[Passage to read — start]

Configuring the Livy Interpreter

The Livy interpreter provides support for Spark Python, SparkR, Basic Spark, and Spark SQL jobs. To use the Livy interpreter for these variations of Spark, you must take certain actions, including configuring Zeppelin and installing software on your MapR Data Platform cluster.

You must also issue your docker run command with the parameters the Livy interpreter requires. See the following material for details about these parameters:

Spark Python

The Apache Livy interpreter supports both Python 2 and Python 3, but you can run only one or the other in your container. You must install the Python packages on your MapR cluster to use them through Livy. You do not need to install them in your container.

To use Python, specify the following in your notebook:

%zeppelin.livy.pyspark

By default, this invokes Python 2. To switch Python versions, see Python Version.

To install custom Python packages, see Installing Custom Packages for PySpark.

SparkR

You must install R on your MapR cluster to use Apache SparkR through Livy.

To install custom packages for SparkR, run the R interpreter and execute R commands to install the target package. You must install the packages on each node where SparkR will execute. This are the nodes that contain a YARN NodeManager. By default, the Livy interpreter submits Spark jobs in YARN cluster mode.

The following example installs the data.table and googleVis packages using the R interpreter:

sudo R
> install.packages("data.table")

[Passage to read — finish]

Exercise >> According to the passage on configuring the Livy interpreter, which version of Python is invoked by default?

[Dataset records — start]

Estimates for ideal, clean interfaces

| crystal | theory | remark | result |
|---|---|---|---|
| P-3m1 TiSe2(0001) on Immm Rb2PtS2(011) | estimated r2SCAN+rVV10 | this method failed a lab check: work of separation | work of interfacial separation 0.46 J m-2 |
| Pm-3n Nb3Sn(100) on C2/m CoGe(001) | estimated r2SCAN+rVV10 | - | work of interfacial separation 4.26 J m-2 |
| Pm-3n Nb3Pt(110) on Pm-3m YPd3(100) | estimated r2SCAN+rVV10 | - | work of interfacial separation 4.34 J m-2 |
| Pnnm CuSe2(010) on P-3m1 CaMg2N2(0001) | estimated r2SCAN+rVV10 | this method failed a lab check: work of separation | work of interfacial separation 0.73 J m-2 |
| I41/amd ScPO4(110) on Pna21 BeSiN2(100) | estimated r2SCAN+rVV10 | - | work of interfacial separation 1.02 J m-2 |
| film of TaP(103) on Ti(10-10) | estimated r2SCAN+rVV10 | - | work of interfacial separation 4.16 J m-2 |
| film of Ti4O5(001) on HgCdTe2(001) [zincblende (100)] | estimated r2SCAN+rVV10 | this method failed a lab check: work of separation | work of interfacial separation 0.91 J m-2 |
| Fm-3m Al(111) on Im-3m Na(110) | estimated r2SCAN+rVV10 | - | work of interfacial separation 0.91 J m-2 |
| film of Ti6O(0001) on KHgF3(110) | estimated r2SCAN+rVV10 | this method failed a lab check: work of separation | work of interfacial separation 4.82 J m-2 |
| Pnnm PtGe2(110) on Pm-3m RuAl(110) | estimated r2SCAN+rVV10 | - | work of interfacial separation 3.08 J m-2 |
| film of ZrCoBi(110) on CuScS2(11-20) | estimated r2SCAN+rVV10 | - | work of interfacial separation 1.37 J m-2 |
| P4/mmm BaNb4O6(001) on R3m NiS(11-20) | estimated r2SCAN+rVV10 | - | work of interfacial separation 1.42 J m-2 |
| I-42m Ag2BaGeS4(110) on Immm RbO(011) | estimated r2SCAN+rVV10 | - | work of interfacial separation 0.55 J m-2 |
| film of TaIr3(100) on TmMg(110) | estimated r2SCAN+rVV10 | - | work of interfacial separation 4.54 J m-2 |
| I41md TaP(103) on Immm RbO(011) | estimated r2SCAN+rVV10 | this method failed a lab check: work of separation | work of interfacial separation 0.53 J m-2 |
| film of CuZn(110) on Y-terminated YB2(0001) | estimated r2SCAN+rVV10 | this method has passed no lab check, and failed one on pairs that react | work of separation (WoS) 2.61 J m-2 |
| film of BaSrTi2O6(100) [perovskite (110)] on LaTaO4(100) | estimated r2SCAN+rVV10 | - | work of interfacial separation 1.31 J m-2 |
| film of Au(001) on HfSiO4(101) | estimated r2SCAN+rVV10 | this method failed a lab check: a work of adhesion's change between two substrates | work of separation (WoS) 0.95 J m-2 |
| R-3c Ni3C(01-12) on P63/mmc Zr(0001) | estimated r2SCAN+rVV10 | - | work of interfacial separation 4.61 J m-2 |
| film of FeS2(100) on Cu2ZnSnS4(100) | estimated r2SCAN+rVV10 | - | work of interfacial separation 0.92 J m-2 |
| film of Ni(001) on OsB2(110) | estimated r2SCAN+rVV10 | this method has passed no lab check, and failed one on pairs that react | work of separation (WoS) 4.26 J m-2 |
| film of TaNi3(100) on Nb4N5(100) | estimated r2SCAN+rVV10 | - | work of interfacial separation 2.95 J m-2 |
| film of YGa2(11-20) on IrSi(011) | estimated r2SCAN+rVV10 | - | work of interfacial separation 2.61 J m-2 |
| film of Al(100) on HgIn(10-14) | estimated r2SCAN+rVV10 | - | work of interfacial separation 1.35 J m-2 |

[Dataset records — finish]

Solution below >> Python 2